How to print all lines except the line before a pattern in file using awk

Question

How can we do this with awk?

Input file

Line 1
Line 2
####PATTERN####### (Line 3)
Line 4
Line 5
Line 6
####PATTERN####### (line 7)
Line 8
####PATTERN####### (Line 9)

etc..

output file

Line 1
Line 3
Line 4 
Line 5
Line 7
Line 9

Answer 1

sed '$!N;s/.*####PATTERN####### \(.*\)/\1/;P;D' text

Output

Line 1
(Line 3)
Line 4
Line 5
(line 7)
(Line 9)

The N command grabs the next line from the input into the pattern space so that we can perform a pattern matching against two lines. If we discover ####PATTERN###### in the middle, we only keep the second part so that the previous line is deleted.

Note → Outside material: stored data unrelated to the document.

Relaxed structures: Sb3Ru on amorphous HfSiO4

The learned potential PET-MAD made the oxide and the electrode by melting and quenching. DFT then relaxed the atoms toward forces of 0.1 eV/Å.

A periodic stack of oxide and electrode (Hf19O76Ru12Sb36Si19), relaxed in r2SCAN:
162
Lattice="10.5 0 0 0 10.5 0 0 0 27.0498" pbc="T T T"
O 7.169 5.251 0.195
Si 6.407 6.697 0.246
O 3.201 8.269 0.233
O 5.152 3.669 0.282
Si 2.867 9.861 0.268
Si 6.778 3.686 0.355
Si 3.574 4.02 0.364
O 3.127 5.582 0.577
O 0.072 6.03 0.753
O 7.4 7.816 0.818
Si 10.321 10.255 0.909
O 6.694 0.098 0.979
O 3.966 0.183 1.134
O 1.482 10.237 1.109
Si 3.615 7.017 1.223
O 5.202 6.756 1.349
O 10.111 1.149 1.713
O 7.46 3.126 1.695
O 9.576 9.111 1.714
O 3.055 3.276 1.756
Si 5.361 0.284 1.953
O 0.382 3.337 2.22
Hf 7.702 9.057 2.31
Hf 0.274 5.335 2.545
O 2.942 7.355 2.634
Hf 1.396 1.503 2.821
Hf 8.961 2.531 2.772
O 5.319 1.591 2.871
O 5.58 9.492 2.94
O 8.171 0.473 3.344
Si 3.178 3.858 3.288
O 9.136 4.494 3.545
O 2.129 5.072 3.519
O 10.24 6.988 3.55
O 4.685 4.181 3.775
O 1.682 10.379 3.846
O 2.823 2.477 4.088
O 7.446 8.131 4.094
O 0.029 1.925 4.305
O 5.049 6.951 4.45
Hf 3.007 6.874 4.6
O 7.888 2.583 4.653
Hf 4.876 1.956 4.784
Si 7.859 0.938 4.87
Hf 5.382 9.048 5.004
Si 10.411 7.119 5.141
O 6.385 0.47 5.291
O 3.95 0.328 5.43
O 1.292 7.923 5.38
Hf 8.922 4.346 5.506
Hf 5.294 5.145 5.498
Si 7.675 7.507 5.595
O 10.44 5.584 5.684
O 7.425 5.842 5.72
O 3.619 8.465 5.715
Hf 2.155 9.914 5.666
O 9.015 0.554 5.928
Si 10.311 1.58 5.925
O 3.466 5.471 5.931
O 9.209 7.837 5.968
O 5.554 3.274 6.084
O 6.557 8.284 6.443
O 1.077 0.842 6.55
O 9.858 2.982 6.586
Sb 1.982 8.758 8.657
Sb 0.116 5.773 8.919
Sb 2.487 4.348 9.16
Sb 4.711 6.627 9.215
Sb 7.918 1.419 9.28
Sb 6.761 9.328 9.903
Ru 4.113 9.06 10.081
Sb 0.353 1.672 10.185
Ru 2.202 6.775 10.452
Sb 3.641 1.105 10.687
Sb 10.097 8.062 10.917
Ru 1.526 9.851 10.934
Sb 6.538 2.969 11.145
Ru 0.567 4.218 11.081
Sb 8.617 4.822 11.629
Sb 4.304 5.44 11.782
Ru 8.909 2.12 11.895
Sb 3.323 8.692 12.479
Sb 7.638 10.299 12.487
Ru 4.455 2.903 12.672
Sb 1.038 6.233 12.744
Sb 0.005 0.018 12.994
Sb 1.861 3.111 13.043
Sb 5.93 7.429 13.189
Ru 2.73 0.69 13.287
Sb 5.199 0.693 13.967
Sb 8.894 2.625 14.455
Sb 8.389 5.695 14.618
Sb 5.605 3.842 14.818
Ru 0.724 1.565 15.021
Ru 3.222 2.773 15.349
Sb 3.334 5.726 15.415
Sb 10.357 7.809 15.404
Ru 5.963 6.314 15.527
Sb 2.516 9.986 15.638
Ru 4.841 0.635 16.59
Sb 7.059 2.161 16.682
Sb 5.94 8.766 16.686
Sb 1.088 3.503 16.811
Sb 9.978 0.706 17.157
Ru 2.103 1.166 17.514
Sb 7.703 5.48 17.468
Sb 1.479 6.75 17.54
Sb 8.66 8.483 17.674
Sb 4.089 2.896 17.867
Sb 4.956 6.36 18.052
Sb 1.472 9.382 19.033
Sb 4.006 10.495 19.057
O 9.537 4.18 20.004
O 9.315 6.872 20.582
O 10.198 1.266 20.829
O 2.08 2.566 20.766
Si 8.747 5.327 20.823
O 7.166 5.19 21.02
Hf 0.223 3.13 21.22
O 7.808 0.496 21.727
O 4.034 3.996 21.766
Si 9.305 0.937 22.125
O 6.204 2.561 22.144
Si 2.908 2.937 22.114
Si 9.984 6.928 22.091
O 9.61 5.291 22.317
O 1.054 7.189 22.276
Hf 5.861 4.505 22.384
Si 6.614 1.109 22.647
O 9.342 2.53 22.739
O 5.429 0.046 22.788
O 1.571 3.706 22.845
O 9.135 7.905 23.046
O 3.279 1.799 23.232
O 9.938 10.482 23.227
O 6.629 7.521 23.528
O 2.077 9.641 23.496
O 4.718 5.769 23.608
O 7.152 4.445 23.937
Hf 2.085 7.613 23.91
Hf 3.883 0.014 24.022
O 7.387 1.41 24.121
Si 8.025 7.946 24.236
O 4.081 8.221 24.184
Si 5.279 7.088 24.311
Hf 8.451 3.244 24.498
Hf 1.353 3.672 24.84
Hf 0.598 10.405 24.79
O 0.539 1.895 24.947
O 1.57 5.832 24.866
O 7.746 9.341 24.996
O 0.688 8.209 25.235
O 9.976 4.379 25.32
O 8.569 6.898 25.342
O 5.209 0.288 25.537
O 2.574 10.434 25.845
Hf 7.042 0.413 25.903
Hf 10.366 6.386 25.909
O 5.662 6.965 25.887
O 2.792 3.429 26.165
O 7.434 2.674 26.268
O 9.845 10.403 26.444

A periodic stack of oxide and electrode (Hf19O76Ru12Sb36Si19), relaxed in r2SCAN:
162
Lattice="10.5 0 0 0 10.5 0 0 0 27.1548" pbc="T T T"
Si 9.549 7.26 0.026
Hf 5.738 3.677 0.14
O 5.921 7.143 0.228
Si 1.981 7.865 0.178
O 4.149 0.405 0.253
O 9.158 8.83 0.369
O 9.372 1.271 0.641
O 6.481 9.676 0.601
Si 5.614 0.515 0.928
O 4.299 5.169 0.984
O 1.957 9.267 1
Hf 2.496 0.87 1.423
Si 5.999 8.287 1.393
O 9.289 6.556 1.488
O 2.257 6.85 1.543
O 3.147 2.707 1.718
O 0.596 4.352 1.725
O 6.448 4.135 1.944
Hf 2.497 4.616 1.921
O 4.538 8.527 1.992
Si 9.651 1.373 2.256
O 7.167 8.013 2.431
O 5.649 0.918 2.457
O 0.773 1.169 2.616
Hf 9.448 4.757 2.677
Hf 9.003 8.592 2.678
O 8.911 0.033 2.797
O 9.128 2.788 2.816
Hf 2.701 8.304 2.924
O 2.985 10.38 3.239
Si 6.143 4.736 3.411
O 5.404 6.197 3.443
O 0.662 8.458 3.411
O 2.666 4.855 3.84
O 7.656 5.046 4.06
O 10.257 5.645 4.2
Hf 5.236 0.18 4.263
O 5.461 3.709 4.422
O 3.47 7.514 4.55
O 5.642 8.8 4.607
Hf 1.84 1.008 4.666
Si 5.087 7.276 4.679
O 8.996 8.473 4.655
O 1.369 2.867 4.848
Si 0.07 8.707 4.964
O 3.79 1.248 5.197
Si 2.228 4.187 5.252
O 0.598 10.156 5.395
O 6.347 1.173 5.454
Si 0.042 6.012 5.77
Hf 7.358 5.375 6.048
O 5.807 6.587 5.968
O 0.565 7.543 5.956
Hf 5.261 2.676 6.145
O 3.48 3.835 6.224
O 1.286 5.094 6.214
O 9.191 5.782 6.623
O 6.719 3.812 6.909
Sb 2.234 1.245 7.744
Sb 3.36 4.227 8.508
Sb 4.487 9.77 8.542
Sb 10.375 0.256 9.115
Sb 6.798 0.748 9.147
Ru 4.342 1.909 9.196
Ru 1.463 2.747 9.715
Sb 6.2 3.613 10.046
Sb 10.417 4.925 9.989
Sb 0.791 8.639 10.848
Sb 9.628 2.426 11.004
Ru 5.1 10.441 11.094
Sb 2.745 1.033 11.272
Sb 2.567 4.623 11.38
Sb 6.764 8.346 11.507
Sb 3.834 8.226 11.831
Ru 4.663 2.771 11.905
Sb 9.326 9.431 12.708
Ru 1.369 2.688 12.818
Sb 6.523 1.119 12.905
Ru 9.113 1.499 13.35
Sb 5.329 5.022 13.353
Sb 8.627 4.14 13.673
Ru 5.336 9.336 13.754
Sb 1.225 5.085 14.181
Sb 3.552 2.896 14.384
Sb 1.022 0.732 14.501
Sb 7.074 7.723 14.765
Sb 3.299 7.838 14.889
Sb 10.412 7.936 15.072
Ru 10.466 3.022 15.355
Ru 3.693 5.305 15.508
Sb 4.507 0.356 15.646
Ru 6.606 5.233 15.579
Sb 8.456 1.216 15.815
Ru 5.337 7.631 16.619
Sb 8.867 4.586 16.693
Ru 8.488 7.135 16.92
Sb 6.323 2.769 17
Sb 1.744 4.466 17.156
Sb 3.201 9.129 17.507
Sb 0.701 1.851 17.735
Sb 9.136 9.694 17.728
Sb 5.094 5.396 17.787
Sb 0.448 7.049 18.175
Sb 6.725 8.417 18.692
Sb 8.619 3.004 19.035
Sb 8.54 6.157 19.507
O 2.195 2.925 20.75
O 4.868 3.781 20.779
O 4.207 1.183 20.886
O 3.23 9.151 20.939
Si 3.742 2.7 21.104
O 7.534 3.387 21.776
O 2.034 6.701 21.764
Si 3.188 7.831 21.807
O 4.696 7.207 21.902
O 10.027 2.375 22.143
Hf 3.737 0.001 22.393
Hf 1.347 2.58 22.507
Hf 5.842 3.857 22.497
O 8.112 0.222 22.741
O 1.764 0.605 22.941
O 3.706 2.745 22.859
Hf 8.344 2.148 23.068
O 6.652 5.809 23.144
Si 1.347 6.079 23.114
O 5.607 10.053 23.085
O 1.576 4.491 23.226
O 10.325 6.543 23.251
Si 5.21 6.56 23.295
O 2.948 8.587 23.294
O 4.356 5.164 23.361
O 7.644 8.183 23.544
Si 7.144 9.708 23.525
O 6.248 2.329 23.786
Hf 8.515 6.411 23.991
O 8.656 4.295 24.235
O 2.295 6.451 24.43
O 4.79 7.517 24.543
O 3.69 0.368 24.56
O 1.562 2.507 24.705
Hf 3.305 4.099 24.725
Si 3.154 7.826 24.802
Hf 1.644 0.3 24.981
Hf 5.398 1.096 25.125
O 7.067 10.239 25.128
O 8.602 1.948 25.184
O 10.264 10.28 25.261
O 2.222 8.903 25.647
O 4.447 2.782 25.735
Si 8.718 3.508 25.662
O 4.985 5.174 25.842
O 8.729 6.703 25.903
Si 1.143 3.008 26.255
Hf 8.74 0.069 26.408
O 10.176 3.639 26.354
O 2.212 4.195 26.49
O 3.375 7.202 26.534
O 7.522 4.018 26.595
O 0.61 7.222 26.763
O 1.468 1.499 26.853
Si 4.646 6.258 26.997
O 6.318 1.632 27.085

A periodic stack of oxide and electrode (Hf19O76Ru12Sb36Si19), relaxed in r2SCAN:
162
Lattice="10.5 0 0 0 10.5 0 0 0 27.627" pbc="T T T"
O 10.34 8.522 0.004
O 9.21 3.503 0.085
Hf 1.691 9.15 0.104
O 3.779 9.869 0.088
Si 8.818 8.773 0.421
O 5.441 7.631 0.542
O 1.874 3.183 0.566
Hf 7.448 4.113 0.695
O 8.535 10.379 0.657
O 1.235 0.38 0.818
O 4.232 1.711 1.158
Hf 0.051 4.34 1.191
O 2.615 7.73 1.409
O 7.065 2.095 1.62
Si 7.526 0.506 1.745
O 8.55 7.892 1.744
Hf 4.679 8.88 1.843
Hf 2.098 1.694 1.937
O 6.168 10.156 1.858
O 5.709 4.44 2.026
O 8.72 5.016 2.03
O 0.312 2.756 2.525
O 0.579 6.157 2.526
O 3.155 10.171 2.674
Hf 5.259 2.537 2.799
Si 1.835 7.197 2.753
O 8.402 0.399 3.164
Hf 9.02 6.668 3.204
O 1.101 8.596 3.308
O 3.281 2.874 3.356
O 5.301 7.889 3.456
Hf 5.282 5.751 3.633
O 2.962 6.616 3.793
Si 2.053 9.854 3.829
O 1.4 0.876 3.907
O 7.158 6.25 3.939
O 5.353 1.075 4.082
Hf 9.901 1.995 4.217
O 8.621 8.386 4.345
O 8.173 2.851 4.538
O 5.713 3.817 4.521
Si 8.514 9.985 4.559
O 9.62 5.744 5.095
Hf 2.566 2.599 5.249
O 2.715 9.347 5.173
O 9.691 0.29 5.269
Hf 6.62 7.894 5.328
O 0.545 3.082 5.41
O 7.129 9.957 5.394
Si 6.945 3.293 5.518
O 5.05 6.397 5.544
Hf 3.422 7.605 5.815
Hf 5.322 0.513 5.93
O 2.663 4.271 6.172
Hf 0.83 5.144 6.232
O 5.066 8.911 6.237
O 3.557 1.349 6.322
O 6.435 2.087 6.447
O 7.496 4.506 6.426
O 1.69 6.852 6.395
Si 8.609 5.673 6.476
O 7.809 7.053 6.68
O 9.798 5.255 7.513
Sb 2.297 9.546 8.604
Sb 4.072 7.452 8.972
Sb 6.652 9.996 9.131
Sb 4.502 1.711 9.894
Sb 7.449 2.317 9.871
Sb 10.096 8.238 9.961
Sb 1.054 5.547 10.059
Sb 0.225 1.643 10.239
Ru 4.294 9.696 10.485
Sb 6.371 5.318 10.793
Ru 2.135 7.835 10.758
Sb 6.463 8.399 11.573
Ru 6.454 0.546 11.666
Sb 1.939 10.219 11.797
Sb 9.429 6.107 12.113
Sb 3.913 6.381 12.073
Sb 9.045 0.214 12.206
Sb 1.712 3.156 12.343
Ru 3.774 1.529 12.425
Sb 5.92 3.024 12.528
Ru 1.465 5.765 12.734
Ru 0.005 8.501 12.654
Ru 7.368 5.143 13.328
Sb 4.674 9.889 13.576
Sb 1.953 7.814 14.311
Sb 0.09 1.968 14.41
Sb 7.317 7.513 14.537
Sb 5.123 5.613 14.828
Ru 9.913 6.538 14.753
Sb 7.113 0.929 14.921
Ru 6.18 3.297 15.095
Sb 3.863 2.007 15.202
Sb 8.736 4.016 15.216
Sb 9.986 9.253 15.195
Sb 1.433 4.892 15.297
Ru 5.351 7.751 16.343
Ru 7.648 9.413 16.366
Ru 1.617 2.588 16.515
Sb 2.992 6.837 17.122
Sb 5.089 10.248 17.113
Sb 1.137 0.02 17.324
Sb 9.122 7.128 17.321
Sb 5.976 3.438 17.728
Sb 9.802 3.188 17.751
Sb 8.841 0.426 18.145
Sb 3.159 3.947 18.119
Sb 6.401 6.389 18.179
Sb 1.049 8.026 18.806
O 0.448 4.635 20.657
O 8.75 6.538 20.943
O 7.415 9.399 21.008
O 8.45 3.898 21.058
O 2.929 3.25 21.167
Si 9.491 5.12 21.275
O 5.308 0.61 21.654
Si 1.693 4.208 21.659
O 7.775 1.49 21.816
O 5.955 3.443 21.771
Si 6.863 0.142 21.886
Si 7.517 3.07 22.075
Hf 4.454 2.346 22.204
O 2.267 5.625 22.215
Hf 7.803 7.822 22.172
O 9.779 5.216 22.846
O 1.044 3.367 22.905
O 6.13 7.095 22.923
O 2.069 8.188 22.973
O 7.125 9.953 23.392
Si 2.224 6.653 23.457
O 7.831 3.441 23.635
O 9.115 7.604 23.649
O 2.125 1.163 23.701
O 3.491 3.342 23.866
O 5.497 1.844 24.055
Si 1.946 2.732 24.07
Si 9.801 6.199 24.105
Hf 2.461 9.742 24.114
O 3.72 6.516 24.16
Si 5.341 6.586 24.242
O 0.915 6.332 24.44
O 4.356 9.635 24.4
O 5.944 5.039 24.51
Hf 5.919 0.1 24.856
Si 7.482 4.383 24.904
O 8.713 5.43 25.122
O 1.449 3.174 25.534
Hf 4.795 3.295 25.483
O 5.806 7.413 25.55
O 1.78 9.268 25.789
O 6.845 3.467 26.136
O 3.874 1.69 26.232
O 3.557 4.442 26.492
O 5.99 0.502 26.823
Si 2.011 4.068 26.805
O 7.742 8.311 26.912
Si 6.505 7.256 27.034
O 0.999 5.236 27.26
O 7.034 5.771 27.335
Si 4.497 0.789 27.435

The P command prints the resulted pattern.

Answer 2

Code for sed :

sed -nr '/####PATTERN#######/!{x;1!p;x};$p;h' file

---

$ sed -nr '/####PATTERN#######/!{x;1!p;x};$p;h' file
Line 1
####PATTERN####### (Line 3)
Line 4
Line 5
####PATTERN####### (line 7)
####PATTERN####### (Line 9)

---

Code for GNU awk :

awk '{if ($0 ~ /PATTERN/ && NR>1) {delete l[(NR-1)]}; l[NR]=$0}END {for (a in l) print l[a]}' file

$ awk '{if ($0 ~ /PATTERN/ && NR>1) {delete l[(NR-1)]}; l[NR]=$0}END {for (a in l) print l[a]}' file
Line 1
####PATTERN####### (Line 3)
Line 4
Line 5
####PATTERN####### (line 7)
####PATTERN####### (Line 9)

Answer 3

Here is one way with awk :

awk '/PATTERN/{for(;i<NR-2;)print lines[++i];i=NR;delete lines;print $0}{lines[NR]=$0}' file

Output:

$ cat file
Line 1
Line 2
####PATTERN####### (Line 3)
Line 4
Line 5
Line 6
####PATTERN####### (line 7)
Line 8
####PATTERN####### (Line 9)
$ awk '/PATTERN/{for(;i<NR-2;)print lines[++i];i=NR;delete lines;print $0}{lines[NR]=$0}' file
Line 1
####PATTERN####### (Line 3)
Line 4
Line 5
####PATTERN####### (line 7)
####PATTERN####### (Line 9)